What is expected ▸
Copy exactly the lines of the records below, and only those lines, beginning with the line that contains "0.230 states/eV per atom |" and ending with the line that contains "W2V2S2Te5Se | Cm".

The data ▸
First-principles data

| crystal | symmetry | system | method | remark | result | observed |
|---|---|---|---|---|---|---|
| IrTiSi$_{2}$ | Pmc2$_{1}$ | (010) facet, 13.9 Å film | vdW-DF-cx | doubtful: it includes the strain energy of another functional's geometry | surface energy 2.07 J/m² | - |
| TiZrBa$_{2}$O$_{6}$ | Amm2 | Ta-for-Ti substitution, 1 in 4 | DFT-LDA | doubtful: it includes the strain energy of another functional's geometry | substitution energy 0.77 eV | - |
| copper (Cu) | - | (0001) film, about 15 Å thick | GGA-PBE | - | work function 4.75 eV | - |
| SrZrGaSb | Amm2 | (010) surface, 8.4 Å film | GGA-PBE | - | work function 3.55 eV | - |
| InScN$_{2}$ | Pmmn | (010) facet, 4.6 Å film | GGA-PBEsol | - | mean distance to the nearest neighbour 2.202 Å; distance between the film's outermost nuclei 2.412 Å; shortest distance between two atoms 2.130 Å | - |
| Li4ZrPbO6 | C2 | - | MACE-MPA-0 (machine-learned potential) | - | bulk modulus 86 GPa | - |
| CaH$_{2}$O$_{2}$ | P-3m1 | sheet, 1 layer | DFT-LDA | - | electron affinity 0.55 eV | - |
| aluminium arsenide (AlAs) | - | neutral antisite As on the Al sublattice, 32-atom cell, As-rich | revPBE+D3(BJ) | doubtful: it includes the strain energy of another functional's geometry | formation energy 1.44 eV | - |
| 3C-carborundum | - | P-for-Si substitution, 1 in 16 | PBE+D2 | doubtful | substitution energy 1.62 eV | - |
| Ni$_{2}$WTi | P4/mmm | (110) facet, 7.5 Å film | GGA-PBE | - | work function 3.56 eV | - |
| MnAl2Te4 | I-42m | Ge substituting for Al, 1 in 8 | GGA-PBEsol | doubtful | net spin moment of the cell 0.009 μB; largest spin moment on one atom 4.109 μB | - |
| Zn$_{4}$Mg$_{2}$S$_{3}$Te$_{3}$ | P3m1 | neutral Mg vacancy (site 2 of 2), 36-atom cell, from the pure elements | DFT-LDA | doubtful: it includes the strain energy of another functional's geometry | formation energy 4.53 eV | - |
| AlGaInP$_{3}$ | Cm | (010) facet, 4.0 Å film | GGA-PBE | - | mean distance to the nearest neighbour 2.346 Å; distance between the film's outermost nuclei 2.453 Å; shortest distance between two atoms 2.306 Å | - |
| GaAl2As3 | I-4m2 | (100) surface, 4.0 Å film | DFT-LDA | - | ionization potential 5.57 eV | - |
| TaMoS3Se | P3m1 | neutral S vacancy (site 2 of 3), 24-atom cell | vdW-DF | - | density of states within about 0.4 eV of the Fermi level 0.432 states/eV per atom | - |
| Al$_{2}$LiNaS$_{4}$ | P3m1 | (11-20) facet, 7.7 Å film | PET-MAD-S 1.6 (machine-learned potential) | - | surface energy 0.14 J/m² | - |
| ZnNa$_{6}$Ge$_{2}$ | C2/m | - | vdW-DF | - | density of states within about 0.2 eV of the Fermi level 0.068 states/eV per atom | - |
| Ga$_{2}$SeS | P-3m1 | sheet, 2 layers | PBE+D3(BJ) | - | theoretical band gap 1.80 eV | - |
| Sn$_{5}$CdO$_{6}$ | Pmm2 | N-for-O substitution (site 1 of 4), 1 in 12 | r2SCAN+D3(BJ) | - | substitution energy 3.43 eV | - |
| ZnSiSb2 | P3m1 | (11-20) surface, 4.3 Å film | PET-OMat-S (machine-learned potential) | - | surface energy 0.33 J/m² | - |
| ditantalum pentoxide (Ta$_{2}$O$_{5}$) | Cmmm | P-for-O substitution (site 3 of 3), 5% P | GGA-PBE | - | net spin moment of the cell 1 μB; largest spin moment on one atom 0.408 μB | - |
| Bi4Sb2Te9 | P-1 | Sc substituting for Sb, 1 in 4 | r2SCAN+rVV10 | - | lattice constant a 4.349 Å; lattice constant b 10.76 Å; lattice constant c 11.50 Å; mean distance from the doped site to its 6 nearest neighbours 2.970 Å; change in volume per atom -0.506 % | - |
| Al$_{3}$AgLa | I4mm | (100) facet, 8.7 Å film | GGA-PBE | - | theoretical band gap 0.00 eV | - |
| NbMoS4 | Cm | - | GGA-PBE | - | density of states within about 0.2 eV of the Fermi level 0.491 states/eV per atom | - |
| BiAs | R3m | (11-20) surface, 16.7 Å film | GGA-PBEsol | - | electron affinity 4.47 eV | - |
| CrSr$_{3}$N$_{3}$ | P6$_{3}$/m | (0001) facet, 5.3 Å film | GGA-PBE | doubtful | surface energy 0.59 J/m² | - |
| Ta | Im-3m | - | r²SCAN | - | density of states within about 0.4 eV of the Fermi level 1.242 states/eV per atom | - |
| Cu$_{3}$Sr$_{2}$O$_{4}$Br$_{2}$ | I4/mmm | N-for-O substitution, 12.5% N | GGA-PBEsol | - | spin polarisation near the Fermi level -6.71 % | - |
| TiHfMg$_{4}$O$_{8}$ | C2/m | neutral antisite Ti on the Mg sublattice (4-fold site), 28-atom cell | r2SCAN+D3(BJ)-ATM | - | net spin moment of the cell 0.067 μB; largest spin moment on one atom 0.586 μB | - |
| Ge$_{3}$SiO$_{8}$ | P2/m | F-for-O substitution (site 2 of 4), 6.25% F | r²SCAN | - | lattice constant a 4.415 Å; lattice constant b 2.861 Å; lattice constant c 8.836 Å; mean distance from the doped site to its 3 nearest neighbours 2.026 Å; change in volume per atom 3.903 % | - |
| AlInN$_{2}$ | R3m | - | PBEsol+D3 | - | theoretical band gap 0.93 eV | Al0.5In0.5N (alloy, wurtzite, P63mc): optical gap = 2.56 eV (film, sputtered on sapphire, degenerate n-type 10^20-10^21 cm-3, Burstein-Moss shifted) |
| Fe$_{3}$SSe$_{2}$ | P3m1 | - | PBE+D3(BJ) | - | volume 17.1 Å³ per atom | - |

--

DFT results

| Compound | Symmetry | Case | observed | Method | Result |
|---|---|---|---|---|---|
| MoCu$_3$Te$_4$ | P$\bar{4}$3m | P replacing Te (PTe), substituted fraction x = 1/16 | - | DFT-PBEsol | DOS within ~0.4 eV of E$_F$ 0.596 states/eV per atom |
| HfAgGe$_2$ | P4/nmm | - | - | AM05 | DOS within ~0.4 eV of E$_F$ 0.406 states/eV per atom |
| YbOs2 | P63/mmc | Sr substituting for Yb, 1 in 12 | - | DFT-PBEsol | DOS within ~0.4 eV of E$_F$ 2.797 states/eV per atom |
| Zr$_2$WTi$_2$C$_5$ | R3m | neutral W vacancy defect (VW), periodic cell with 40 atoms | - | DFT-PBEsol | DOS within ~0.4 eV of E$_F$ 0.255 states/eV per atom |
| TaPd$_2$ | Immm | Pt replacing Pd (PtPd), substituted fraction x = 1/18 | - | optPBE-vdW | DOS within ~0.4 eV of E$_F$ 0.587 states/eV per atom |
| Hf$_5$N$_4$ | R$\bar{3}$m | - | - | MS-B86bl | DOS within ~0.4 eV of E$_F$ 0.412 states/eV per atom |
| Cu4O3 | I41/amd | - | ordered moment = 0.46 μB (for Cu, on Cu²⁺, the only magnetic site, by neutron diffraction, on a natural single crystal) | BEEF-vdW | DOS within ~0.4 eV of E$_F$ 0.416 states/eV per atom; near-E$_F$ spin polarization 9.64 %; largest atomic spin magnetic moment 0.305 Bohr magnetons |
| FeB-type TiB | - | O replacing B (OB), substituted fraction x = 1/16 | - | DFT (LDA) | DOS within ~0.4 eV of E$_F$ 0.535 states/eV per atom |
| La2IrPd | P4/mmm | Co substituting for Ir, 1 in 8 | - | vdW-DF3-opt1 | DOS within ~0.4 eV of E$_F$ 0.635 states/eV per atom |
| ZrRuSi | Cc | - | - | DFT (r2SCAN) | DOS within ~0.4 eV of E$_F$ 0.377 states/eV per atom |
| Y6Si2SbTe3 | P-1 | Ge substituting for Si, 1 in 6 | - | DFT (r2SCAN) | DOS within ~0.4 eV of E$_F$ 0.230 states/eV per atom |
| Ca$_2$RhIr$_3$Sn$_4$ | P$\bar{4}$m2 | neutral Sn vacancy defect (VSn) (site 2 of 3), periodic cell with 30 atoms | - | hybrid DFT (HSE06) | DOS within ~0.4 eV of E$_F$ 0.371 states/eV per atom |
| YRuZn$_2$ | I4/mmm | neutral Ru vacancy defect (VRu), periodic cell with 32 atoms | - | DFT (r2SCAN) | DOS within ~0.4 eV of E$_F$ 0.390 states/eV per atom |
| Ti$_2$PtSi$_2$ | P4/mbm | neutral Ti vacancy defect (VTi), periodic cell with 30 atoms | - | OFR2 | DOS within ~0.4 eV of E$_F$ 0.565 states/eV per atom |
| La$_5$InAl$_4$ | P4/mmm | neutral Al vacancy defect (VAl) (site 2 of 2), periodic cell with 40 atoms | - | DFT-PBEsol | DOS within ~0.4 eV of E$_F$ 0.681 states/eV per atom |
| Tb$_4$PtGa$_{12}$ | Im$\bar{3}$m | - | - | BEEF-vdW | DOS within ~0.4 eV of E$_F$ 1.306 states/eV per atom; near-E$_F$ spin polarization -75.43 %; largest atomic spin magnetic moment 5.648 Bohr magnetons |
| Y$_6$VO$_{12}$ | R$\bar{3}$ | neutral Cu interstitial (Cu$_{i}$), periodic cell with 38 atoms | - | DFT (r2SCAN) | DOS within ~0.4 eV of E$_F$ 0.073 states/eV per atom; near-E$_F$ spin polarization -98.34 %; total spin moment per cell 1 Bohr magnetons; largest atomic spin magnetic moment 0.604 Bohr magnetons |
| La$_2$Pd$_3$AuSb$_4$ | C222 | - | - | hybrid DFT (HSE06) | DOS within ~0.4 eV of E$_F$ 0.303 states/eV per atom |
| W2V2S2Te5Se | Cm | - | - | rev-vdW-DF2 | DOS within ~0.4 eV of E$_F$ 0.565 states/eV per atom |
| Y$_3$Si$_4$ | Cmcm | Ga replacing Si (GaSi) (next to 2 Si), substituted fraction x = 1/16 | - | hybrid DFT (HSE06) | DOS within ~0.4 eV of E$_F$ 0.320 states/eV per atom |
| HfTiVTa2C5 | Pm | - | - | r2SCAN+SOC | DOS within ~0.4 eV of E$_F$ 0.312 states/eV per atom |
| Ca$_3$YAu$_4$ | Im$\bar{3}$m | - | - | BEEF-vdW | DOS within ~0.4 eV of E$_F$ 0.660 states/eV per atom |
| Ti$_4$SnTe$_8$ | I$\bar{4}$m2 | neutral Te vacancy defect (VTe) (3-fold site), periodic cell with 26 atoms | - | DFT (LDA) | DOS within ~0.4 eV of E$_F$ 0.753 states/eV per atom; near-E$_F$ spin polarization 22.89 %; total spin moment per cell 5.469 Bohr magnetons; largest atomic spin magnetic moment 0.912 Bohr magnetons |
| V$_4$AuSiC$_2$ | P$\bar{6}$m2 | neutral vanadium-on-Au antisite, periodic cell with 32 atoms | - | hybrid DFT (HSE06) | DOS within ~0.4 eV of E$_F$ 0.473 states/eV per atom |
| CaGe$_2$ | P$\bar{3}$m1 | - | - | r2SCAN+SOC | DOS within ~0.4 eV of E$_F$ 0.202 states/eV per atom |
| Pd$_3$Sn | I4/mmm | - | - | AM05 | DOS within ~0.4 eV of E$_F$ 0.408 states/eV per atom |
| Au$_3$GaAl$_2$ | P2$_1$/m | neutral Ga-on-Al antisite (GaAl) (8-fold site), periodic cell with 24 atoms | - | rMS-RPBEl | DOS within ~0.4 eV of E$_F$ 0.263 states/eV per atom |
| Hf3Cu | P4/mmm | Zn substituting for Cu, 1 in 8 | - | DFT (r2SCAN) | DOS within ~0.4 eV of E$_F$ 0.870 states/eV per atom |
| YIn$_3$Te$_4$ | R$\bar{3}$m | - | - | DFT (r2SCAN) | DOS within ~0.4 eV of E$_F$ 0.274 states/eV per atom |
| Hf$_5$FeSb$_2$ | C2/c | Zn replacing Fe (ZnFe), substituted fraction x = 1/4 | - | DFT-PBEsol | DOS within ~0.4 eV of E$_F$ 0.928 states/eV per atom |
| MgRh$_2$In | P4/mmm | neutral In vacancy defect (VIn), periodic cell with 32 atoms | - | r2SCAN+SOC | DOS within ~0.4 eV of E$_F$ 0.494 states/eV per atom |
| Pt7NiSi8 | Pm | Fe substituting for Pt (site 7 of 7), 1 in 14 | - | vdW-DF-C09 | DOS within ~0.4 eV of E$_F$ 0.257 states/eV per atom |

Written response ▸
| Y6Si2SbTe3 | P-1 | Ge substituting for Si, 1 in 6 | - | DFT (r2SCAN) | DOS within ~0.4 eV of E$_F$ 0.230 states/eV per atom |
| Ca$_2$RhIr$_3$Sn$_4$ | P$\bar{4}$m2 | neutral Sn vacancy defect (VSn) (site 2 of 3), periodic cell with 30 atoms | - | hybrid DFT (HSE06) | DOS within ~0.4 eV of E$_F$ 0.371 states/eV per atom |
| YRuZn$_2$ | I4/mmm | neutral Ru vacancy defect (VRu), periodic cell with 32 atoms | - | DFT (r2SCAN) | DOS within ~0.4 eV of E$_F$ 0.390 states/eV per atom |
| Ti$_2$PtSi$_2$ | P4/mbm | neutral Ti vacancy defect (VTi), periodic cell with 30 atoms | - | OFR2 | DOS within ~0.4 eV of E$_F$ 0.565 states/eV per atom |
| La$_5$InAl$_4$ | P4/mmm | neutral Al vacancy defect (VAl) (site 2 of 2), periodic cell with 40 atoms | - | DFT-PBEsol | DOS within ~0.4 eV of E$_F$ 0.681 states/eV per atom |
| Tb$_4$PtGa$_{12}$ | Im$\bar{3}$m | - | - | BEEF-vdW | DOS within ~0.4 eV of E$_F$ 1.306 states/eV per atom; near-E$_F$ spin polarization -75.43 %; largest atomic spin magnetic moment 5.648 Bohr magnetons |
| Y$_6$VO$_{12}$ | R$\bar{3}$ | neutral Cu interstitial (Cu$_{i}$), periodic cell with 38 atoms | - | DFT (r2SCAN) | DOS within ~0.4 eV of E$_F$ 0.073 states/eV per atom; near-E$_F$ spin polarization -98.34 %; total spin moment per cell 1 Bohr magnetons; largest atomic spin magnetic moment 0.604 Bohr magnetons |
| La$_2$Pd$_3$AuSb$_4$ | C222 | - | - | hybrid DFT (HSE06) | DOS within ~0.4 eV of E$_F$ 0.303 states/eV per atom |
| W2V2S2Te5Se | Cm | - | - | rev-vdW-DF2 | DOS within ~0.4 eV of E$_F$ 0.565 states/eV per atom |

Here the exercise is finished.